Born and raised in Lancaster, Pennsylvania in a family of Croatian and German origin, Dr. Crnković attended Franklin and Marshall College and the Russian School of Norwich University. He received an A.B. in Russian Language and Literature from F&M in 1974. After working for two years as a free-lance translator, he studied Slavic literatures at Yale University, where he received the PhD in 1985 after defending his dissertation on the “Rhythmical and Syntactical Structures in the Life of Aleksandr Nevskij.” He completed post-doctoral work at Saint Petersburg (then Leningrad) State University in Saint Petersburg, Russia. After serving as lector and instructor of Croatian and Russian at Yale and teaching for a year at Trinity College (Hartford, Connecticut) he came to Gustavus in 1984, where he is currently Professor of Russian Language and Literature and Director of the Russian Language and Area Studies program. He also serves as Director of Curriculum II, the College's intensive integrated general education program.
In addition to offering numerous courses in Russian language and literature, Prof. Crnković has also conducted seminars on Central European Literature, Dostoevsky, Tolstoy and Modern and Contemporary Russian Culture. As part of Gustavus' emphasis on international education Professor Crnković has traveled and taught regularly in Central and Eastern Europe.
With an expertise in medieval Slavic literatures, Dr. Crnković maintains an active research agenda. His article, “Isocolic Structures and Graphemetic Features in the Croatian Church Slavic Regula Sancti Benedicti,“ has appeared in Studi Slavistici and his recently completed book, Ki lipo umije čtiti: Rhythm and Structure in the Croatian Glagolitic Church Books, is scheduled for publication in 2008. He is currently working on an in-depth study of the Glagolitic versions of the Life of St. Wenceslas.
Besides his scholarly and pedagogical interests, Prof. Crnković is an amateur musician who has sung with the Lancaster (Penna.), Musica Sacra, the Yale Russian Chorus, and the Te Deum Gregorian Choir, and is currently a member of the Mankato Gregorian Chant Ensemble.

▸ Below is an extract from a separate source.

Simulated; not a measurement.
{"formula": "Y2MnNpO8", "space_group": "C2/m", "property": "magnetic ground state among collinear orders", "method": {"name": "r²SCAN", "program": "dft", "known_error": "On insulators without a U in our tests, it told rightly whether a magnet has a net moment or is an antiferromagnet in 124 of 135, missed measured ordered moments by 0.4 μB on average, and gave an order to 9 of 22 that really have none."}, "notes": ["The moments are spins alone, and a site's is that within a sphere whose radius is about 0.4 of its atom's shortest bond.", "The values with spin–orbit coupling rest on a further run, with no atom moved and the spins started along c. All the others leave it out."], "caution": "Some of these results are doubtful; see the notes after them.", "values": {"magnetic_order": "antiferromagnetic", "kind_of_order_is_decided_in_this_method": true, "net_moment_μB_per_formula_unit": 0.0, "site_moments_μB": {"Mn": [3.2, -3.2], "Np": [0.04, -0.04]}, "with_spin_orbit": {"sizes_of_spin_moments_μB": {"Mn": 3.2}}, "without_it_on_the_same_k_points": {"sizes_of_spin_moments_μB": {"Mn": 3.2}}, "list_of_orders": [{"order": "the ground state's order (spins opposed in all of the Mn–Mn pairs at 4.93 Å and none at 6.90 Å)", "energy_meV_per_magnetic_atom": -2.8}, {"order": "spins opposed in half of the Mn–Mn pairs at 4.93 Å and none at 6.90 Å", "energy_meV_per_magnetic_atom": -2.0}, {"order": "spins opposed in all of the Mn–Mn pairs at 4.93 Å and all at 6.90 Å", "energy_meV_per_magnetic_atom": -1.6}, {"order": "spins opposed in half of the Mn–Mn pairs at 4.93 Å and all at 6.90 Å", "energy_meV_per_magnetic_atom": -0.9}, {"order": "parallel spins", "energy_meV_per_magnetic_atom": 0}]}, "structure": {"cell": {"a": 7.228, "b": 6.698, "c": 6.905, "beta": 95.85}, "sites": [["Y", "4i", 0.4646, 0, 0.2319], ["Mn", "2a", 0, 0, 0], ["Np", "2c", 0, 0, 0.5], ["O", "4g", 0, 0.2829, 0], ["O", "4h", 0, 0.2953, 0.5], ["O", "4i", 0.1572, 0, 0.2422], ["O", "4i", 0.2044, 0, 0.6929]], "relaxed_in": "r²SCAN", "starting_structure": "a calculated one from the Alexandria database"}, "ground_state": {"method": "r²SCAN", "program": "dft", "energy_above_hull_meV_per_atom": 165}, "notes_on_the_results": {"notes": ["By their coarse meshes of k-points, the list's energies can be several meV off.", "Spins are opposed in all of the Mn–Mn pairs at 4.93 Å and in none at 6.70 Å. The spins form alternating (100) layers, 3.6 Å apart.", "This is the lowest state found from six collinear starts. The list's distances and energies, per Mn, are from rougher runs with fewer k-points, on the structure relaxed from parallel spins. With the full k-points, and relaxed only where that promised a gain, this state lies 2.7 meV per Mn below parallel spins. Relaxing this order promised next to no gain, so its structure is the one to which the parallel start relaxed. The list leaves out further states, from +1.2 up.", "Without a U, the gap in r²SCAN of a compound with moments on an open d shell can be several times too narrow."]}}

I grew up in Great Falls, Virginia not far from Washington D.C. I originally became interested in learning Russian so that I could understand what my violin teacher, a recent Russian émigré who played in the National Symphony, was saying to his dog, an enormous black Newfoundland. I studied Russian at the University of Virginia, the University of Goettingen in Germany, and at the Moscow Institute of Steel and Alloys before pursuing a Ph.D. in Slavic Languages and Literatures at the University of Michigan. I specialize in Twentieth Century Russian Literature and published a book, Hunter of Themes, about Formalist wordplay in the works of Sigizmund Krzhizhanovskii. I recently taught Russian language and a course on Vladimir Nabokov's literary canon at Macalester College. I am currently translating The Theory of Marginal Utility by Evgenii Slutskii, a Russian economist and mathematician. At Gustavus, I teach first and second-year Russian and Russian literature. In my free time, I bike, run, canoe in the Boundary Waters with my family, and play violin in the Valiant Dust Piano Trio.